* Text passage *
((

The Rowe Companies Named Executive Officer Salary and Bonus Arrangements

Summary

This document outlines the current base salaries and bonus arrangements for the named executive officers of The Rowe Companies. It lists the annual base salaries for four executives and explains that the Chairman's salary is adjusted annually based on the Consumer Price Index. The Chairman may receive discretionary cash bonuses from the Board, while other executives may receive bonuses based on individual and company performance, as determined by the Compensation Committee. These arrangements are in addition to other compensation plans previously disclosed.

EX-10.1 2 dex101.htm EXHIBIT 10.1 EXHIBIT 10.1

Exhibit 10.1

 

Current Named Executive Officer Salary and Bonus Arrangements

 

Base Salaries

 

The current base salaries for the executive officers (the “named executive officers”) of The Rowe Companies (the “Company”) who were named in the compensation table that appeared in the Company’s annual meeting proxy statement filed with the Securities and Exchange Commission on March 2, 2005 are as follows:

 

Name and Title


   Base Salary

 

Gerald M. Birnbach

Chairman of the Board
and President

   $ 939,924.00 (1)

))

* Exercise directions *
What does the document on salary and bonus arrangements say on these points?
(a) On what index is the annual adjustment of the Chairman's salary based?
(b) On what date was the annual meeting proxy statement filed with the Securities and Exchange Commission?
(c) What base salary is listed for Gerald M. Birnbach?

* Collected material *
((

-2.116 0.630", "H -3.288 -0.421 2.339", "H -0.577 -2.775 2.846", "H 0.098 0.624 3.853", "H 2.142 -0.377 3.068", "H -0.129 -3.788 -0.594", "H 2.000 -3.118 0.308", "H 1.570 -1.532 -2.928", "H -2.090 -1.351 -2.914", "H -1.156 0.807 -3.433"], "the reactants' complex": ["O -1.959 1.312 0.542", "Si -0.398 1.189 0.181", "O 0.340 2.658 -0.114", "Si 0.889 0.268 1.939", "Si 0.255 -1.957 2.330", "Si 0.603 -3.254 0.405", "Si 2.875 -3.174 -0.179", "Si 3.505 -0.953 -0.601", "Si 3.161 0.296 1.356", "Si 2.192 -0.110 -2.355", "Si -0.077 -0.149 -1.755", "Si -0.663 -2.388 -1.371", "O -2.873 0.692 2.954", "O -1.144 4.268 -1.759", "O -3.244 3.493 -0.203", "O -3.866 0.034 -0.813", "H -3.632 -0.905 -0.820", "H -0.116 3.248 -0.766", "H 0.708 1.045 3.204", "H -1.186 -2.019 2.712", "H 1.034 -2.539 3.459", "H 0.206 -4.668 0.670", "H 3.113 -4.011 -1.389", "H 3.704 -3.736 0.926", "H 4.948 -0.911 -0.980", "H 3.614 1.699 1.139", "H 4.003 -0.276 2.446", "H 2.447 -0.927 -3.577", "H 2.620 1.284 -2.663", "H -0.879 0.363 -2.908", "H -2.112 -2.501 -1.036", "H -0.431 -3.221 -2.586", "H -2.513 0.915 2.047", "H -1.276 3.897 -2.645", "H -1.979 4.059 -1.264", "H -3.332 4.072 0.569", "H -2.767 2.673 0.133", "H -2.645 -0.239 3.084", "H -3.124 0.476 -0.311"], "saddle 1": ["O -0.058 -1.853 1.253", "Si -0.848 -0.648 0.404", "O -2.467 -0.863 0.040", "Si -0.038 -1.293 -1.755", "Si 2.306 -1.386 -1.807", "Si 3.179 0.733 -1.311", "Si 2.478 2.243 -2.965", "Si 0.133 2.295 -3.058", "Si -0.689 0.143 -3.491", "Si -0.681 2.984 -0.971", "Si -0.006 1.525 0.742", "Si 2.341 1.446 0.759", "O -1.840 -4.008 1.853", "O -1.857 -0.266 2.511", "O -3.446 -2.196 3.251", "O 0.159 -1.031 3.883", "H 0.117 -1.670 2.207", "H -2.992 -0.685 0.840", "H -0.533 -2.662 -2.107", "H 2.817 -2.369 -0.809", "H 2.814 -1.817 -3.142", "H 4.671 0.698 -1.270",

))

* Answer *
(a) The Consumer Price Index
(b) March 2, 2005
(c) $939,924.00